■ **TASKS TO CARRY OUT**
a. Answer each question from the game interview, one answer per line, marked (i), (ii), (iii) to match.
(i) What is the name of the young woman at the center of the game's story?
(ii) What does her cage turn from and into?
(iii) What kind of visual view did the team decide on for the game's design?
b. For each statement, say yes or no depending on whether it agrees with the game interview, and quote the words from the game interview that decide it. Mark each answer (i), (ii), (iii) to match.
(i) Gamers need a few minutes to adjust to the game.
(ii) In the game's story, the beast is an actual monster.
(iii) The team settled on a stylized look for the game.

-- PROVIDED PASSAGE follows --

At the end of the day, as ambitious as it sounds, we are not just trying to make a game but a new genre. I’m not even saying it’s a good idea or that it’s going to work - but this is what we are trying to do. There were endless things we needed to figure out and we still run into those almost every day. We do feel we are on the right path and finally almost “there”. The game sure feels like nothing you have experienced before - but still, like a game. It’s intuitive and though it takes a few minutes for gamers to “adjust” to, once they do, it just seems to “click” and they go like “ooohhh! I get it!”, which is great, but took literally years to get to.
Beauty and the Beast Interpretation
Arnold: The story behind the game is a modern, dark and disturbing version of “Beauty and the Beast”. It tells the story of Gitta, a young girl (or rather a young woman) who’s being kidnapped by a mysterious guy, develops a Stockholm Syndrome and falls in love with him.
At some point (depending on the players’ choices) she is no longer really imprisoned by him, but mostly by her mind. Her cage turns from an actual cage to a mental one. It’s a fragile cage which can easily be broken, just not by her. We thought that playing on a birdcage idea, in this case, is pretty perfect.
I mean seriously - did you ever think of how messed up the story of “Beauty and the Beast’ is? A girl is being kidnapped/sold to this crazy monster, falls in love with him and he suddenly turns into a prince? Even as a kid I always felt like there are some untold horrible things happening there, between the lines. Also, I felt there is no way that this is how the story ends. There is no way someone is going through all that and is staying at her normal, stable self after. I think that’s what we did - we made the story modern, added the dark side that we felt was skipped in the original versions for the sake of the kids, turned the “monster/beast” part into a metaphor and not an actual monster and changed the ending.. or… better phrased - added a continuation to the original story - what happens to them after he turns into the “prince”.
Ben: We’ve played quite a lot with the design of the game - and in our original concept there were even a few ideas to make it somewhat stylized. However, since we wanted to bring the original Beauty and the Beast story into the “real” world, we decided to go for a more realistic view.

-- PROVIDED PASSAGE concluded --
-- GIVEN INFORMATION follows --

First-principles data

* CuAlO₂ (Pna2₁): DFT-HSE06 computed Eg^dir 1.944 eV
* Sr₂AgSi (Amm2): DFT-PBEsol (remark: without LO-TO splitting) highest phonon wavenumber at q = 0 (without LO–TO splitting) 267 cm⁻¹
* AgHfZn4 (P6/mmm): PET-OMAD-S (machine-learned potential) elastic tensor component C44 26.93 GPa, Poisson's ratio (Voigt–Reuss–Hill average) 0.315, vL (polycrystal) 4.076 km/s, aggregate shear-wave velocity VS 2.118 km/s, θD from the mean sound velocity 283.0 K
* Zr₆AgP₂ (P6̄2m): PET-OMat-S (machine-learned potential) cell volume per atom 19.7 A^3/atom
* Hg₇S₅SeTe (R3m): DFT-PBEsol cell volume per atom 21.6 A^3/atom
* CaZnGa₂Al (I4̄m2): DFT-HSE06 computed Eg 0.00 eV
* BaAl2O4 (Ama2): DFT-PBEsol cell volume per atom 14.7 A^3/atom; vs expt.: BaAl2O4 (P6322): volume = 14.82 Å³/atom (diffraction)
* RbLuS2 (P63/mmc): DFT-r2SCAN static εr 10.9
* Hf3NbC2Si2 (P3m1): PET-OMat-S (machine-learned potential) (remark: without LO-TO splitting) highest phonon wavenumber at q = 0 (without LO–TO splitting) 601 cm⁻¹
* CsBaCO₃F (P6̄m2): SevenNet-0 (machine-learned potential) elastic tensor component C44 11.53 GPa, Poisson's ratio (Voigt–Reuss–Hill average) 0.302, vL (polycrystal) 3.680 km/s, aggregate shear-wave velocity VS 1.959 km/s, θD from the mean sound velocity 237.8 K
* HfTaSi₂O₇ (C2): DFT-PBEsol cell volume per atom 11.7 A^3/atom
* In3Ga2P2As3 (R3m): DFT-r2SCAN lowest zone-centre optic mode frequency (negative when imaginary) 37.01 cm⁻¹
* SrLa₂HfO₆ (R3̄): WC cell volume per atom 15.7 A^3/atom
* MgB₂C₂ (Pnnm), external pressure of 10 GPa: WC cell volume per atom 8.5 A^3/atom
* YSeF (P6₃mc), cell parameters taken from BiSeF: DFT-r2SCAN static εr 15.5
* Li₂RhSb (F4̄3m): DFT-r2SCAN computed Eg 0.00 eV
* ordered Ba₀.₅Sr₀.₅ZnO₂ (Pmn2₁): DFT (LDA) CBM effective mass 0.32 m₀
* Rb₂PdS₂ (Immm), under uniaxial strain of +1% in the [100] direction: DFT-r2SCAN lowest zone-centre optic mode frequency (negative when imaginary) 57.92 cm⁻¹, direction-averaged optical dielectric constant 5.135, static refractive index n(0) averaged over directions 2.266
* FrInO₂ (I4̄2d), under uniaxial strain of -2% in the [100] direction: DFT-r2SCAN computed Eg 2.28 eV
* hexagonal MoP, (112̄0) plane strained biaxially by -3%: DFT-r2SCAN lowest zone-centre optic mode frequency (negative when imaginary) 423.5 cm⁻¹
* BiSAt (P21/m), +1.5% uniaxial strain along [100]: r²SCAN+D3(BJ) length of lattice vector a 7.194 Å, b-axis lattice constant 4.198 Å, cell length c 7.341 Å, density 6.800 g/cm³, ⟨dNN⟩ 2.878 Å, smallest first-neighbour distance of astatine 3.307 Å
* ordered CdSe₀.₅S₀.₂₅Te₀.₂₅ (Pm): TM cell volume per atom 29.0 A^3/atom
* Cu₃Sc₂AlO₆ (C2/m): PET-MAD-S 1.6 (machine-learned potential) directionally averaged lattice thermal conductivity κL at room temperature 19.26 W/mK, average κL at room temperature (isotopically pure) 19.49 W/mK
* HfSi₄C₅ (P3m1): DFT-HSE06 computed Eg^dir 2.112 eV, orientationally averaged effective hole mass (harmonic average) 0.650 m₀
* TaCuZn₂ (P4mm): DFT-PBEsol elastic tensor component C13 120.5 GPa, elastic tensor component C33 168.9 GPa, elastic tensor component C44 106.2 GPa, isotropically averaged Drude plasma energy 6.112 eV, Drude plasma frequency for light polarized in the basal plane 6.653 eV, bare c-axis plasma frequency ωp,c 4.854 eV
* ordered Mg₀.₅Cd₀.₅S (R3m), (0001) in-plane biaxial strain of +1.5%, no out-of-plane cell relaxation: DFT-r2SCAN E(ε) − E(0) 4.159 meV atom⁻¹, half-trace of the in-plane stress tensor (compression negative) 1.986 GPa
* TiIn (P4/mmm): DFT-r2SCAN density 7.118 g/cm³, ⟨dNN⟩ 2.989 Å, length of lattice vector a 2.989 Å, cell length c 4.247 Å, average distance from the In site to its 12 nearest neighbors 2.994 Å
* K₂CdGeCl₆ (R3): r²SCAN+SOC formation energy -1.57 eV/atom
* Zn₇S₃Te₄ (Imm2), under +3% shear between [001] and [100]: DFT-HSE06 (remark: without LO-TO splitting) highest phonon wavenumber at q = 0 (without LO–TO splitting) 320 cm⁻¹
* Sc₂Se (P6₃mc): MACE-MPA-0 (machine-learned potential) cell volume per atom 22.8 A^3/atom
* Zn4Pt2GaSi (P-6m2): PET-OMAD-S (machine-learned potential) Hill-averaged shear modulus GH 42.24 GPa, Young's modulus (Voigt–Reuss–Hill average) 114.5 GPa, elastic tensor component C11 219.3 GPa, elastic tensor component C12 138.1 GPa, elastic tensor component C13 64.94 GPa, elastic tensor component C33 221.4 GPa
* ordered CsSr₀.₅Ca₀.₅H₃ (Fm3̄m): DFT-r2SCAN CBM effective mass 0.46 m₀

-- GIVEN INFORMATION concluded --

■ **RESULTS IN ORDER**
a.
(i) Gitta
(ii) From an actual cage to a mental one
(iii) A more realistic view

b.
(i) Yes: "though it takes a few minutes for gamers to “adjust” to"
(ii) No: "turned the “monster/beast” part into a metaphor and not an actual monster"
(iii) No: "we decided to go for a more realistic view"